MDSynthesis: a persistence engine for molecular dynamics data

Although the raw data for any study involving molecular dynamics simulations are the full trajectories themselves, often we are most interested in lower-dimensional measures of what is happening. These measures may be as simple as the distance between two specific atoms, or as complex as the percentage of contacts relative to some native structure. Some measures may even be comparisons of two or more trajectories against each other. In any case, it may be time-consuming to obtain these lower-dimensional intermediate data, and so it is useful to store them.

Stay organized

MDSynthesis is designed to perform the logistics of medium-to-large-scale analysis of many trajectories, individually or as entire groups. It is intended to allow the scientist to operate at a high level when working with the data, while letting MDSynthesis handle the details of storing and recalling this data.

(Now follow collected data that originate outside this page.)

{"compound": "rhombohedral ordered In0.625Al0.375P0.5Sb0.5", "space_group": "R3m, No. 160", "system": "+1.6% biaxial strain in the (0001) plane", "method": "DFT-HSE06", "calculated E_gap [eV]": 0.21}
{"compound": "YGaB2O6", "space_group": "R-3", "method": "DFT-PBEsol", "atomic volume [Å³ per atom]": 10.1}
{"compound": "tetragonal CdPb4Se5", "space_group": "I4/mmm, No. 139", "system": "+2% biaxial strain in the (110) plane", "method": "DFT-PBEsol", "remark": "doubtful: the gap is so narrow that the bands may be inverted", "conduction-band effective mass [mₑ]": 0.21}
{"compound": "tetragonal CrPt7", "space_group": "I4/mmm, No. 139", "method": "N12", "density of states N(E) averaged over approximately EF ± 0.2 eV [states/eV per atom]": 1.429, "spin polarization near EF [%]": 33.06, "largest single-site spin moment (m_max) [Bohr magnetons]": 2.433}
{"compound": "orthorhombic potassium aluminate", "system": "+1.6% biaxial strain in the (001) plane, other dimensions held", "method": "DFT (LDA)", "calculated direct band gap [eV]": 4.170}
{"compound": "tetragonal Sc4FeCo3", "space_group": "P4/mmm, No. 123", "method": "SevenNet-l3i5 (machine-learned potential)", "remark": "without LO-TO splitting", "highest phonon wavenumber at q = 0 (without LO–TO splitting) [cm^-1]": 290}
{"compound": "Y2FePt3Si4", "space_group": "P-4m2", "method": "DFT-HSE06", "calculated E_gap [eV]": 0.00}
{"compound": "cubic MnGa4", "space_group": "Im-3m, No. 229", "system": "+3% shear strain between [110] and [001]", "experimental value": "unstrained MnGa4 (cubic PtHg4 type, Im-3m): ordered moment = 0.8 μB (for Mn, 1.5 K, neutron powder diffraction)", "method": "rVV10", "remark": "not the ground state", "density of states N(E) averaged over approximately EF ± 0.2 eV [states/eV per atom]": 0.420, "spin polarization near EF [%]": 49.46, "largest single-site spin moment (m_max) [Bohr magnetons]": 0.672, "ΔE vs. the undeformed cell [meV per atom]": 3.121, "shear stress component [GPa]": 1.869}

LaMnSbO6 in P312, -3% biaxial strain in the (10-10) plane, other dimensions held by HSE06 hybrid DFT → maximum local spin moment 2.699 μ_B, strain energy 26.71 meV atom⁻¹, half-trace of the in-plane stress tensor (compression negative) -11.55 GPa
Mn2RuC6As6 in P-31m by DFT-LDA → maximum local spin moment 3.963 μ_B
HgMn3STe3 in Amm2 by HSEsol (remark: not the ground state) → maximum local spin moment 4.515 μ_B
gamma-dinickel orthosilicate by Hartree-Fock → maximum local spin moment 1.903 μ_B [expt.: Ni2SiO4 (Pnma): ordered moment 2.03 μB (for Ni, 2 K, neutron powder diffraction)]
Hg2MnZnS2Se2 in P1, +1.5% biaxial strain in the (001) plane by r²SCAN+rVV10 → maximum local spin moment 4.378 μ_B
Cd2MnI5Cl in Cm by r²SCAN+rVV10 → maximum local spin moment 4.523 μ_B
Mg2VO3 in C2/m by vdW-DF-cx+U → maximum local spin moment 2.589 μ_B
gadolinium oxide chloride in P4/nmm by DFT (PBEsol) → maximum local spin moment 6.773 μ_B
SrRhF6 in R-3 by r2SCAN meta-GGA → maximum local spin moment 0.648 μ_B
gadolinium scandium oxide in Pnma, +1% uniaxial strain along [100] by TASK → maximum local spin moment 6.751 μ_B
EuOH in R-3m, -3% biaxial strain in the (0001) plane by r²SCANh → maximum local spin moment 6.007 μ_B, strain energy 20.21 meV atom⁻¹, half-trace of the in-plane stress tensor (compression negative) -8.383 GPa
copper(I) chromite in Cmcm, -3% uniaxial strain along [100] by DFT-LDA → maximum local spin moment 2.812 μ_B [expt.: CuCrO2 (R-3m): ordered moment 2.8 μB (for Cr, give or take 0.2, the largest moment of an elliptical helix, at 5 K, by neutron diffraction, on a single crystal)]
strontium iron niobate in Fm-3m by r2SCAN meta-GGA (remark: not the ground state) → maximum local spin moment 4.064 μ_B
KVCl3 in P6_3/mmc by DFT (PBEsol) (remark: not the ground state) → maximum local spin moment 2.003 μ_B
In2MnZnF6 in Fm-3m by PBEsol+U → maximum local spin moment 4.655 μ_B
CrGaV2O8 in C2/m by HLE17 → maximum local spin moment 2.989 μ_B
NiO in Cmcm by PBEsol+SOC → maximum local spin moment 1.217 μ_B, highest atom-resolved orbital moment m_L in absolute value 0.107 μ_B [expt.: NiO (Fm-3m): ordered moment 1.8 μB (for Ni, neutron diffraction)]
GdAlTe2 in P1 by TPSSh → maximum local spin moment 6.781 μ_B
NdHI2 in P6_3/mmc, on the lattice of LaHI2 by SCAN+rVV10 → maximum local spin moment 2.715 μ_B
SmYO2Br2 in Imma, +1% biaxial strain in the (001) plane, other dimensions held by rVV10 → maximum local spin moment 4.957 μ_B
manganese metagermanate in Pmma by HLE17 (remark: not the ground state) → maximum local spin moment 4.613 μ_B [expt.: MnGeO3 (orthorhombic, Pbca): ordered moment 4.37 μB (for Mn, 1.1 K, Mn I site)]
RuCd2 in P4/mmm by rSCAN → maximum local spin moment 0.573 μ_B
Cs2MoCl5 in P4/mmm by SCAN (remark: not the ground state) → maximum local spin moment 2.546 μ_B
Mn4Pd3Cu in P4/mmm by HISS (remark: not the ground state) → maximum local spin moment 4.553 μ_B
crystal & space group & case & method & remark & result \\
\hline
rhombohedral LiNbO3 & R3c, no. 161 & (11-20)-oriented surface, slab thickness = 10.4 Å & LDA & doubtful: it includes the strain energy of another functional's geometry & E_surf 1.36 J/m² \\
intermetallic NiCu & - & thin (11-20)-oriented layer, ~7 Å thick ({110} of the parent cubic lattice), outermost Cu replaced by Ag & LDA & - & D(E) averaged from about 0.2 eV below to about 0.2 eV above EF 1.098 states/eV per atom; spin polarization near EF -52.64 %; largest local spin magnetic moment μ_spin 0.472 Bohr magnetons \\
magnesium cadmium zinc oxide MgCd4ZnO6 & Cm, no. 8 & - & revPBE & - & calculated energy band gap 0.00 eV \\
As1 Ba1 F1 Zn1 & P4/nmm, no. 129 & (100)-oriented surface, slab thickness = 6.3 Å & PBEsol & - & E_surf 0.68 J/m² \\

In other words, MDSynthesis lets the computer do the boring work of keeping track of where things are and how they are stored.

Efficiently store intermediate data from individual simulations for easy recall

For a given simulation trajectory, MDSynthesis gives an interface (the Sim object) to the simulation data itself through MDAnalysis. Data structures generated from raw trajectories (pandas objects, numpy arrays, or any pure python structure) can then be stored and easily recalled later. Under the hood, datasets are stored in the efficient HDF5 format when possible.

Collect aggregated data and keep track of it, too

Sim objects can be gathered into arbitrary collections with Group objects. Groups can store datasets obtained from these collections, and can even contain other Groups as members.

Query for simulation results instead of manually hunting for them

Note

This feature is planned, but not yet present in the codebase.

Sim and Group objects persistently store their data to disk automatically, but it can be tedious to navigate around the filesystem to recall them later. The Coordinator object gives a single interface for querying all Sim and Group objects it is made aware of, allowing retrieval of specific datasets with a single line of code.

Getting MDSynthesis

We have yet to make an official release, but you can get the current state of the codebase from the master branch on GitHub.

See the installation instructions to set it up.

Dependencies

  • MDAnalysis: 0.9.1 or higher
  • pandas: 0.16.1 or higher
  • PyTables: 3.2.0 or higher
  • h5py: 2.5.0 or higher
  • scandir: 1.0 or higher

Contributing

This project is still under heavy development, and there are certainly rough edges and bugs. Issues and pull requests welcome!